Quantcast

Thursday, November 25, 2004

Is the horse dead yet?

Howdy!

[update - May 27, 2005: If you would like to see where the discussion has gone since this was initially posted, click here.]

It occurred to me this morning that the inherent difference between Visual Artists and the rest of the cultural world could be shown by the reactions to these proposed changes to the way the Canada Council fund the visual arts.

CARFAC (the national organization for artists) is against them.
RCAAQ (the Quebec organization of Artist Run Centers) is against them.
RAAV (the Quebec organization for artists) is against them.
PAARC (the West Coast organization for artists) is against them. [currently the link doesn't work]
ARCCO (the Ontario organization of Artist Run Centers) is against them.

I don't know if there is a West Coast organization for Artist Run Centers, or if there an Ontario organization for artists, nor do I know what the heck is happening out east - but my best guess would be that they are against the proposed changes, too.

[For those of you late to the discussion, the proposed changes to the Canada Council's funding for Visual Artists are a turn towards getting Canadian Art exhibited and seen by as many people as possible. As of now, they give out money to big thinkers who, if they chose, can keep their thoughts to themselves. And for the record, I'm all in favor of the changes.]

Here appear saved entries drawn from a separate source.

PtPdMgCa (P4mm, No. 99)
functional: ML-r2SCAN
modulus of elasticity in tension: 83 GPa

CsTmHfSe4 (P2_12_12_1, No. 19)
functional: ML-r2SCAN+rVV10 and r2SCAN
maximum squared thickness-shear coupling factor: 0 %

According to ML-r2SCAN shifted to the HSE06 gap, Ca2Zn5Cu4CS5O6 in I-42m has a birefringence at 589 nm of 0.142.
At the ML-r2SCAN+rVV10 shifted to the HSE06 gap level, La1 S4 Si1 Tl1 in P-1, no. 2 shows a birefringence at 589 nm of 0.089.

Formula, Space group, Functional, Result
K3YPu2Te6, C2/m, ML-HSE06, electronic contribution to the dielectric constant 5.82
K2BaF4, I41/amd, ML-HSE06, electronic contribution to the dielectric constant 1.98
In2Ge2Ru3N6O28, Fd-3m, ML-PBEsol+U, electronic contribution to the dielectric constant 4.41
MgSO4·5H2O, P-1, ML-HSE06, electronic contribution to the dielectric constant 2.21
LaNaO2, R-3m, ML-B3LYP, electronic contribution to the dielectric constant 3.33
W4B6O15, R3, ML-r2SCAN, electronic part of the relative permittivity at the r²SCAN level 3.67
BaSc2Se4, P2/m, ML-r2SCAN, electronic part of the relative permittivity at the r²SCAN level 6.60
CeSe2Br2, C2/m, ML-r2SCAN, electronic contribution to the dielectric constant 5.86
Sr2PaP3, C2/m, ML-r2SCAN, electronic part of the relative permittivity at the r²SCAN level 10.4
NaBeAsO4, R3, ML-HSE06, electronic contribution to the dielectric constant 2.54
MgMn2V3P4O16, P21/c, ML-HSE06, electronic contribution to the dielectric constant 2.99
K2CeO3, Cmc21, ML-HSE06, electronic contribution to the dielectric constant 3.12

Learned estimates of DFT results for materials that may not exist (not calculations):

We ran ML-r²SCAN on Nb4TaBa2O9 (P4/mmm) and found that its Drude plasma frequency is 2.97 eV.

When the (01-12) surface of La4Zn3Ga3Fe4 (R-3m) is calculated with ML-r²SCAN, the specific surface energy is 1.09 J m⁻².

We ran ML-r²SCAN on the (112) surface of Rb2BaU2O7 (I4/mmm) and found that its VBM depth below vacuum is 2.78 eV.

We ran ML-r2SCAN+rVV10 on Pb7Eu16SrI48 (R-3m) and found that its valence-band hole effective mass is 46 mₑ.

When UTl3Br6 (P21/c) is calculated with ML-r2SCAN+U+rVV10, the predicted band gap is 2.00 eV.

When largely disordered PbZn/amorphous ZrO2 is calculated with ML-r²SCAN (remark: a learned potential made the glass; this method failed a lab check), the EWF is 3.98 eV.

When CrMn3Cs2F12 (I222) is calculated with ML-HSE, the predicted band gap is 2.47 eV.

When SnLa3Te6 (Cmc21) is calculated with ML-r2SCAN+rVV10, the enthalpy of formation is -1.40 eV per atom.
Task: estimate the ML-GW (G0W0@r2SCAN) result for O8 Sb1 Sn2 V1 (space group I-4m2, No. 119).
Answer: estimated band gap 2.33 eV

Task: estimate the ML-r²SCAN result for B1 Ba1 O4 Y1 (001) (space group Pmma, No. 51).
Answer: surface energy 0.62 J/m2

Task: estimate the ML-HSE06 result for Ba2 Bi3 O18 Pu1 Sr4 Te2 (space group P-1, No. 2).
Answer: estimated band gap 2.56 eV

Task: estimate the ML-r2SCAN+rVV10 result for glassy In23.3Zn16Ga3.9O56.8 (remark: a learned potential made the glass).
Answer: dens. 6.36 g/cm^3

Task: estimate the ML-r2SCAN+rVV10 result for Cs10Ga3Cu5Ni2P10 (space group P31m).
Answer: bulk modulus B 29.6 GPa

Task: estimate the ML-r²SCAN result for Eu1 O8 Rb1 S2 (space group C2/c, No. 15).
Answer: bulk modulus B 37.2 GPa

Q: What does ML-r²SCAN give for Al3Ag2Ge3 (space group P1)?
A: The estimated band gap is 0.00 eV.

Task: estimate the ML-PBEsol+U result for Ba4 Nb8 O11 Ra4 Se11 (space group Pnnm, No. 58).
Answer: εs 18.6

Nb(110) on Mg-terminated cubic perovskite-type KMgF$_{3}$(001) / ML-r2SCAN+rVV10 with HSE06 band edges / electron barrier height: 3.48 eV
Neural-network predictions for possibly hypothetical materials.

monoclinic Bi2CuInO6 [No. 7] | ML-r2SCAN+U | VB1–VB2 splitting in the spin channel of the VBM 0.03 eV
Cs2MoBr4Cl2 [C2/m] | ML-r2SCAN+U+rVV10 | VB1–VB2 splitting in the spin channel of the VBM 0.06 eV
monoclinic AuV(SO4)2 [No. 12] | ML-r2SCAN+U | VB1–VB2 splitting in the spin channel of the VBM 0.14 eV
ReSn(SeO4)2 [P42/mcm] | ML-r2SCAN+U | VB1–VB2 splitting in the spin channel of the VBM 0.01 eV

YZrPd₄Al₂ (P-6m2, hexagonal)
functional: ML-r2SCAN
net spin moment: 0.001 μ_B/atom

Now if we shuffle off to a slightly different cultural idiom, namely music. How is it that Denise Donlon, Fiona Smith and Grant Dexter got to speak before the House of Commons Standing Committee on Finance yesterday, and according to CBC Radio (nothing on line as of now) they were successful in convincing Liza Frulla to keep the "Canada Music Fund" and the "Tomorrow something" fund, despite Paul Martin's decision to tell every government department that it needs to cut 5% of it's budget.

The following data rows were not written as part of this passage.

A fitted model's guesses for known or invented materials:

| crystal | symmetry | system | functional | formation energy [eV] |
|---|---|---|---|---|
| BaMgGe | Pnma, #62 | neutral Ba vacancy (VBa), at the Ba-rich extreme | ML-r²SCAN+rVV10 | 2.37 |
| Sr<sub>2</sub>Li<sub>18</sub>Nb<sub>2</sub>O<sub>19</sub> | P2<sub>1</sub>, #4 | neutral Nb vacancy (VNb), at the Nb-rich extreme | ML-DFT (r2SCAN) | 13.83 |
| Ba2CuSi2O7 | R-3m | neutral O vacancy, O-rich | ML-DFT (r2SCAN) | 4.30 |
| MgSb3Ru4(HO3)8 | R-3 | neutral O vacancy, O-rich | ML-DFT (r2SCAN) | 1.73 |
| V<sub>8</sub>C<sub>5</sub> | R-3m, #166 | neutral vanadium vacancy (Vac<sub>V</sub>), at the V-rich extreme | ML-DFT (r2SCAN) | 3.90 |
| BGSe | Pmn2<sub>1</sub>, #31 | neutral Ba vacancy (VBa), at the Ba-rich extreme | ML-DFT (r2SCAN) | 6.91 |
| TaSi<sub>15</sub>C<sub>16</sub> | Cm, #8 | neutral C vacancy (VC), at the C-rich extreme | ML-DFT (r2SCAN) | 2.25 |
| Li<sub>7</sub>Ge<sub>11</sub>O<sub>24</sub> | C2/m, #12 | neutral O vacancy (VO), at the O-rich extreme | ML-DFT (r2SCAN) | 2.72 |
| Tl<sub>2</sub>Mo<sub>4</sub>O<sub>13</sub> | P31c, #159 | neutral Mo vacancy (VMo), at the Mo-rich extreme | ML-r²SCAN+U | 10.10 |
| LiBa2Zr(PO4)3 | P63 | neutral P vacancy, P-rich | ML-DFT (r2SCAN) | 12.22 |
| Hf<sub>8</sub>Ta<sub>12</sub>C<sub>3</sub>N<sub>8</sub> | R-3m, #166 | neutral N vacancy (VN), at the N-rich extreme | ML-DFT (r2SCAN) | 3.18 |
| Hf<sub>3</sub>Mg<sub>4</sub>Si<sub>4</sub> | Immm, #71 | neutral Si vacancy (VSi), at the Si-rich extreme | ML-DFT (r2SCAN) | 1.90 |
| monocalcium aluminate | Pna2<sub>1</sub>, #33 | neutral O vacancy (VO), at the O-rich extreme | ML-DFT (r2SCAN) | 6.45 |
| Y<sub>8</sub>BSe<sub>4</sub>S<sub>3</sub> | I4<sub>1</sub>/acd, #142 | neutral Y vacancy (VY), at the Y-rich extreme | ML-DFT (r2SCAN) | 1.57 |
| NbCo<sub>3</sub>O | Pm-3m, #221 | neutral O vacancy (VO), at the O-rich extreme | ML-DFT (r2SCAN) | 2.61 |
| SrGaAlSe4 | No. 125 | neutral Se vacancy (V_Se), Se-rich limit | ML-r²SCAN+rVV10 | 3.09 |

| compound | theory | remark | VBO (Si₀.₇₁₈₇₅Ge₀.₂₈₁₂₅ − In₀.₅₆₂₅Al₀.₀₆₂₅Ga₀.₃₇₅P) [eV] |
|---|---|---|---|
| junction between Ge₀.₂₈₁₂₅Si₀.₇₁₈₇₅ and In₀.₅₆₂₅Al₀.₀₆₂₅Ga₀.₃₇₅P on Si(001) | ML-HSE06 + SOC | this method failed a lab check | 0.2 |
Within ML-r2SCAN+rVV10, ruthenium aluminide (110) on top of magnesium titanate (10−14) (remark: this method failed a lab check) is found to have a work of separation of 1.26 J/m2.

Estimates, from a fitted model

# ML-estimated fundamental band gap [electronvolts]; ML-estimated volume modulus [gigapascals]; ML-estimated rigidity modulus [gigapascals]; ML-estimated volume per atom [Å³]
cesium tin telluride (Cs6Sn2Te7) | 1.68 12 5.9 48
Na0.2Li0.8F | 12.05 59 40.9 9.2
CsPbBr2Cl | 2.48 17 7.9 38
Cs2Hg3Te4 | 1.82 19 9.5 37
sodium tin gallium sulfide (NaSnGaS4) | 2.78 23 10.8 25
Cu0.8Sr0.2O | 0.99 74 39.0 12.9
tetragonal copper gallium indium selenide (CuGa0.83In0.17Se2) (I-42d, No. 122) | 1.53 65 27.9 22
orthorhombic ErSeBr0.29Cl0.71 (Pnma, No. 62) | 2.84 31 17.7 28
| crystal | space group | method | static permittivity |
|---|---|---|---|
| C26H34O8 | P1, #1 | ML-r²SCAN | 3.70 |
| Rb(N3)F | P-6m2, #187 | ML-PBE0 | 4.97 |
| Ba2ScO3F | Immm, #71 | ML-r²SCAN | 20.3 |
| NiFe2O4 | Imma | ML-r2SCAN+U and HSE06 | 13.0 |
| NaLiGe4O9 | Pca2_1, #29 | ML-r²SCAN | 8.6 |
| RbAg2FeV2O8 | P-1 | ML-r2SCAN+U and HSE06 | 12.0 |
| titanium nitride bromide (TiNBr) | Pmmn, #59 | ML-r2SCAN and r2SCAN+rVV10 | 42.4 |
| Ba9Sc6H12C8O21 | Pmn2_1, #31 | ML-r2SCAN+U and HSE06 | 14.1 |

Values estimated by a neural network for known or invented materials (not first-principles results)

With ML-r2SCAN+rVV10 with HSE06 band edges, we obtain for tetragonal NbPd3 (001) on cubic Cs2PbCl6 (100) (remark: this method failed a lab check) an electron barrier of 0.47 eV.

Calculations on face-centered cubic Pd (100) on t-HfO2 (001) with ML-r2SCAN+rVV10 with HSE06 band edges (remark: this method failed a lab check) yield an electron barrier of 2.31 eV.

Calculations on β-Ta2N (10-10) on tetragonal TlAlF4 (001) with ML-r2SCAN+rVV10 with HSE06 band edges (remark: this method failed a lab check) yield an electron barrier of 0.93 eV.

Calculations on face-centered cubic Au (111) on rhombohedral NaN3 (11-20) with ML-r2SCAN+rVV10 with HSE06 band edges (remark: this method failed a lab check) yield an electron barrier of 3.53 eV.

| Compound | Theory | Remark | Work of separation [J/m²] |
|---|---|---|---|
| Mo₂C(111) [Pbcn] deposited on CaZn₂As₂(101̄1) [P3̄m1] | ML-r²SCAN+rVV10 | this method failed a lab check | 2.2 |
| Ir₃Si₄(100) [Pnma] deposited on MgO(100) [Fm3̄m], lattice match 2 | ML-r²SCAN+rVV10 | this method failed a lab check | 1.2 |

Learned estimates of DFT results for possibly hypothetical materials (not simulated directly)

| compound | symmetry | theory | remark | result |
|---|---|---|---|---|
| Ge1 K4 O6 Pt1 | C2 | ML-HSE06 | - | predicted band gap 3.75 eV |
| Rh(111) on VB(111) (CrB structure) | - | ML-r²SCAN+rVV10 | this method failed a lab check | interfacial cleavage energy 5.27 J m-2 |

{"formula": "non-crystalline Ge₅₇Te₁₁Se₃₂ (at.%)", "xc": "ML-r2SCAN+rVV10", "remark": "a learned potential made the glass", "formation energy [eV/atom]": 0.0}
{"formula": "monoclinic Ba₃Ni₄Al₇", "sg": "C2/m, monoclinic", "xc": "ML-DFT-r2SCAN", "estimated band gap [eV]": 0.0}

The only people on the visual arts side that were there were from the Canadian Museums Association, and the Canadian Conference of the Arts (and they do more than just visual arts).

Sorry to break the news to you here folks, but the biggest selling singer in the world is Canadian, the biggest selling visual artist? Most likely German. OK, so you don't like the "populist" nature of the comparison? Glenn Gould's various recordings or the Goldberg Variations are critically and academically considered to be the bestest ever (and as an aside, they aren't exactly gathering dust on the shelves, either). The Montreal Symphony Orchestra is academically and critically considered to be one of the top five orchestras in the world (psst, they can sell out Carnegie Hall, even with a b-grade replacement conductor).

What Canadian Visual Artist can compare with the reputations that Céline, Gould or the OSM have on an international level? The past two Canadian representatives to the Venice Biennale have done really bad electro-acoustic music and appropriated George W. Bush's Christmas Card to the American public as what they thought was "cutting edge Canadian Art."

From this seat, if the visual artists out there would stop worrying about the chump change doled out by the Canada Council, get their acts together and set up a meeting with Liza Frulla (or better still, Paul Martin) then perhaps they'd be able to convince the holders of the purse strings that the Canada Council should be giving out scads of cash.

As I don't see that happening, ever. The only other way that I can see visual artists making the money that they deserve is by selling it. Part and parcel of the process of selling it, is displaying it, marketing it, promoting it, etc.

Two days ago something called "Ragazza Che Cammina" by Michelangelo Pistoletto sold for almost $259,000 (cdn). It had been exhibited in Venezia, XXXIII Biennale Internazionale d'Arte, 1966 and San Paolo, IX Biennale di San Paolo - Sezione Italiana, 1967. Is there anybody out there who truly believes that somebody would have spent more than a quarter of a million dollars on something that had been sitting in a broom closet for 40 years?

Glenn Could toured and recorded his fanny off at the begining of his career. Dutoit got the OSM playing in front of an audience, something like 250 days a year in the 1980s (and when they weren't playing in front of an audience they were recording yet another CD), Sony Music paid about $10 per CD sold, in order to market and promote Céline Dion's first English CD.

And none of them (ok, Céline excepted) were doing the aural equivalent of a painting of kids playing hockey.